Consulting Lessons

Let’s take a look at recent events and see what they teach us as consultants.

1. Toyota
Ultimately, leadership relies on judgment. Judgment should always be in the customers’ favor. The first reaction to adverse feedback or conditions can’t be to adjourn to the bunker or begin to “spin” the facts. You can’t blame floor mats and driver incompetence for engineering errors that represent a frightening expense to correct, because sooner or later the truth “outs.” Get off the floor and hold your head high, where you can truly see the landscape. As of this morning, Toyota released a statement claiming the problems “aren’t as bad as the media report.”

2. The Olympics
In short-track speed skating, as the Koreans were headed for a sweep, the second and third-place skiers took each other out on the final turn. The fourth skater finished second. In the prior Olympics, the American woman far ahead in the snowboard competition fell on the final small jump when she mindlessly tried an unnecessary move, and the woman in second by 50 yards won the gold.
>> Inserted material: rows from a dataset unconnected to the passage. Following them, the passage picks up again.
Calculated properties

compound  symmetry  system  method  remark  surface energy γ [J/m^2]
Sc$_2$Zr$_3$Zn$_2$ (11-20) surface  R3m, #160  11.9 Å thick  PBEsol  -  1.6
SrCaGe (10-10) surface  P-62m, #189  13.9 Å thick  AM05  doubtful: it includes the strain energy of another functional's geometry  0.8
BaPt$_3$ (10-10) surface  R-3m, #166  7.9 Å thick  LDA  doubtful: it includes the strain energy of another functional's geometry  1.9
Ta$_8$Pt (100) surface  I4/mmm, #139  9.6 Å thick  r2SCAN+SOC  doubtful: it includes the strain energy of another functional's geometry  3.3
YHfNi$_2$Al$_4$ (010) surface  Amm2, #38  8.1 Å thick  PET-OMat-S (machine-learned potential)  -  1.6
AlSnS$_2$ (100) surface  I4/mcm, #140  3.9 Å thick  LDA  -  0.4
CoPtNi$_2$Al$_2$ (110) surface  P4mm, #99  6.0 Å thick  r2SCAN  doubtful  1.8
Ti3TaSn2  P-3m1  (10-10) surface, 4.0 Å film  vdW-DF-C09  doubtful: it includes the strain energy of another functional's geometry  2.1
Fe3Al5  P4/mmm  (110) surface, 4.1 Å film  MEAM (force field)  -  1.1
CuZnTe$_2$ (11-20) surface  P3m1, #156  4.1 Å thick  r2SCAN  -  0.3
La$_2$Pd$_6$Sn (10-10) surface  P-3m1, #164  9.9 Å thick  HSE06  doubtful: it includes the strain energy of another functional's geometry  1.2
Ti$_2$MoSb (110) surface  P4/mmm, #123  9.6 Å thick  HISS  doubtful: it includes the strain energy of another functional's geometry  1.6
Nb$_3$Ir$_4$Zn (110) surface  P4/mmm, #123  10.1 Å thick  HSE12  doubtful: it includes the strain energy of another functional's geometry  2.8
PtPdTe2Se2  Pc  (010) surface, 19.6 Å film  rVV10  doubtful: it includes the strain energy of another functional's geometry  0.4
RbSnCl$_3$ (100) surface  P2$_1$/m, #11  10.9 Å thick  HSE06  -  0.1
WPt$_5$ (010) surface  Cmmm, #65  17.6 Å thick  optB88-vdW  doubtful: it includes the strain energy of another functional's geometry  1.9
HfO$_2$ (010) surface  Pbcn, #60  11.4 Å thick  HSEsol+SOC  doubtful: it includes the strain energy of another functional's geometry  1.5
VNiGa  P-6m2  (11-20) surface, 8.1 Å film  PBEsol  -  2.2
Ca$_3$Ag$_3$As$_2$Sb (10-10) surface  P-62m, #189  6.2 Å thick  LDA  doubtful: it includes the strain energy of another functional's geometry  1.1
Ag4Zn2Ga5  C2/m  (001) surface, 18.9 Å film  r2SCAN+SOC  doubtful: it includes the strain energy of another functional's geometry  0.9
PdIn (001) surface  P2$_1$3, #198  7.8 Å thick  r2SCAN  -  1.0
RbGaP  C2/m  (010) surface, 9.9 Å film  r2SCAN  -  0.4
CoPt$_3$ (111) surface  Pm-3m, #221  8.8 Å thick  optB86b-vdW  doubtful: it includes the strain energy of another functional's geometry  2.0
CoGa2  Fddd  (010) surface, 4.3 Å film  r2SCAN  -  1.4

The downhill ski competition and luge competition were decided by hundredths of a second. You need to play hard through the finish line and stay focused all the while. And even then, you only need to win by an inch.

3. Sarah Palin
No matter what your politics, this woman is a lightening rod of attention. I’m convinced that a great deal of the attention is actually generated by her detractors and the opposition, which in turn fuels media attention, and re-stimulates the cycle. The opposition keeps asking what is it about her that can possibly attract such interest and publicity. Maybe they should stop asking that question, stop attacking, and stop talking about her, and see what happens. One of the best ways to deal with your competition is to ignore them.

4. Late Night NBC
The decision to move Jay Leno to prime time and the ensuing mess has to rank as one of the worst programming decisions in the history of prime time television, and will wind up costing NBC hundreds of millions. Jay Leno will be back where he started, where he’ll try to regain that time slot’s old lead over David Letterman. Conan O’Brien is gone, with $30 million in his pocket but a questionable future in the medium. And Jeff Zucker, the executive who did it all, is still in place, still making decisions, and will probably be “promoted” and given more money when Comcast completes its acquisition of NBC. Bad decisions are not the fault of the implementers, and the higher the position you hold, the more you should be accountable. How do you improve with this guy still in a key position of any kind? Who’s accountable for THAT decision?

5. Steve Jobs
My understanding is that Steve Jobs is cooperating with Walter Isaacson to write an authorized biography. Isaacson’s credentials are impeccable—CEO of the Aspen Institute, former CEO of CNN, award-winning author and biographer—and the resultant work should be fascinating and, I suspect, overall, quite laudatory. Organizations and individuals should establish and control their “story” and image, and not leave them to others by default.

It’s not difficult for consultants to develop material, approaches, and examples. They are in the headlines every morning.